Baxter and Emery combined to make seven 3-pointers, six in the second half. The other Cougars were 0-for-11 from long range against LMU.
“Making 3-pointers is in [Baxter’s] game, that’s in his future,” Rose said. “Him being able to make two tonight really helped. We have been waiting for those two guys to break out and do that. That’s a really good sign for our team.”
Three takeaways
* If not for Gonzaga, an all-star loaded squad that almost certainly won’t lose a league game this season, the WCC race would be quite interesting. That said, the battle for second place — BYU, San Francisco, Saint Mary’s and San Diego are in the thick of it — is ultra-important this year because the No. 2 seed gets a double-bye into the semifinals in the conference tournament.
* Baxter and Emery got the accolades, but Saturday’s unsung hero was starting senior point guard McKay Cannon, who had a career-high seven assists and put the defensive clamps on LMU’s James Batemon, who didn’t score after entering the game with a 17.4 average.
“That’s becoming a habit for McKay, as far as his defensive play on some of these really good offensive point guards in the league,” Rose said. “He’s really taken a step forward in the last month or so.”
* While one freshman, Baxter, is emerging, another has seemingly hit a wall. Starting wing Connor Harding was just 3 of 10 from the field in the two games and played only nine minutes against LMU after logging 21 against Gonzaga. Harding hasn’t reached double figures in scoring since Dec. 12 vs. Portland State.
Player of the week
Gavin Baxter. His play against LMU re-energized the Cougars just when they needed it most. He’s now averaging 4.0 points and 2.4 rebounds per game — modest numbers considering what he was able to do Saturday night.
Play of the week
Connor Harding’s drive. Let’s think outside the box on this one and give it to Harding, who drove right at LMU’s 7-foot-3 Mattias Markusson and drew a foul on the big guy a minute into Saturday’s game. Markusson picked up his second foul two minutes later and his third foul late in the first half and logged only 23 minutes in the game.

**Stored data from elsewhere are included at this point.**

Calculations on CoBe4Al [P-6m2] with r²SCAN yield a bulk modulus K of 153 GPa.
Calculations on PbC2NH8I2Br [P1] with r²SCAN with spin-orbit coupling yield a r²SCAN spin-splitting energy ΔE at the CBM of 244 meV, a coefficient of the k-linear term in the conduction-band-edge spin splitting calculated with r2SCAN of 2.22 eV Å, a relative weight of the Rashba component in the r2SCAN conduction-band-edge spin texture of 47 %, a single-axis share of the spin texture at the conduction band minimum in r²SCAN of 54 %, an overall weight of one spin axis in the CB-edge spin texture with the r2SCAN meta-GGA of 51 % and a r2SCAN VBM valley splitting of 0.000 meV.
Calculations on Be4B6O12Se [I-43m] with r²SCAN yield a calculated bandgap energy of 7.7 eV.
Calculations on Mo2IrB6 [Cmcm] with r²SCAN yield a TDDFT reflectance at 58.4 nm of 40.1 %, a TDDFT reflectance at 30.4 nm of 1.33 %, a TDDFT absorption depth at 58.4 nm of 6.0 nm and a TDDFT absorption depth at 30.4 nm of 13.6 nm.
Calculations on a (0001)-oriented ScV3B8 surface [P6/mmm] with r²SCAN yield an E_surf of 3.4 J m-2.
Calculations on a (111)-oriented Na2BaO surface [P4/nmm] with r²SCAN yield a workfunction of 2.1 eV.
With r²SCAN, we obtain for Pd5BH4 [I4] a D_calc of 9.72 g/cc, an energy above the convex hull of competing phases of 67 meV/atom, a cohesive energy (E_coh) of 3.69 eV/atom and a density of states at the Fermi level of 0.20 per eV per atom.
Calculations on Be3AlPSe3 [Pmc21] with a fit to the RPA's screening (on r²SCAN's bands) yield a range-separation parameter μ of 1.25 Å⁻¹.
With r²SCAN, we obtain for a (001)-oriented Sc3CoGa11 surface [P4/mmm] (NM calculation) an E_surf of 1.1 J m-2.
Calculations on MgAg7 [Fm-3m] with the RPA on formation and cohesion (on r²SCAN's orbitals) yield an energy of formation from the elements within the RPA of -0.05 eV/atom and a RPA cohesive energy of 2.62 eV/atom.
With r²SCAN, we obtain for OsTc5N3 [R3m] a bulk modulus K of 376 GPa.
Calculations on a (001)-oriented CoNi surface [Pmma] with r²SCAN yield a workfunction of 4.8 eV.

“We don’t normally go after and try to get guys in foul trouble and isolate certain guys, or whatever,” Rose said. “But tonight I felt it was really important that we go right at this big kid. I mean, he has really improved. He just changes the whole game when he is on the floor.”
Looking ahead
The Cougars head back out on the road to face last-place Portland (0-9, 7-17) on Thursday, then return home to host Pacific (3-6, 13-11) at the Marriott Center on Saturday. BYU routed the Pilots 79-56 back on Jan. 10, but games at Chiles Center are never easy and Portland features some outstanding guards in JoJo Walker and Marcus Shaver Jr.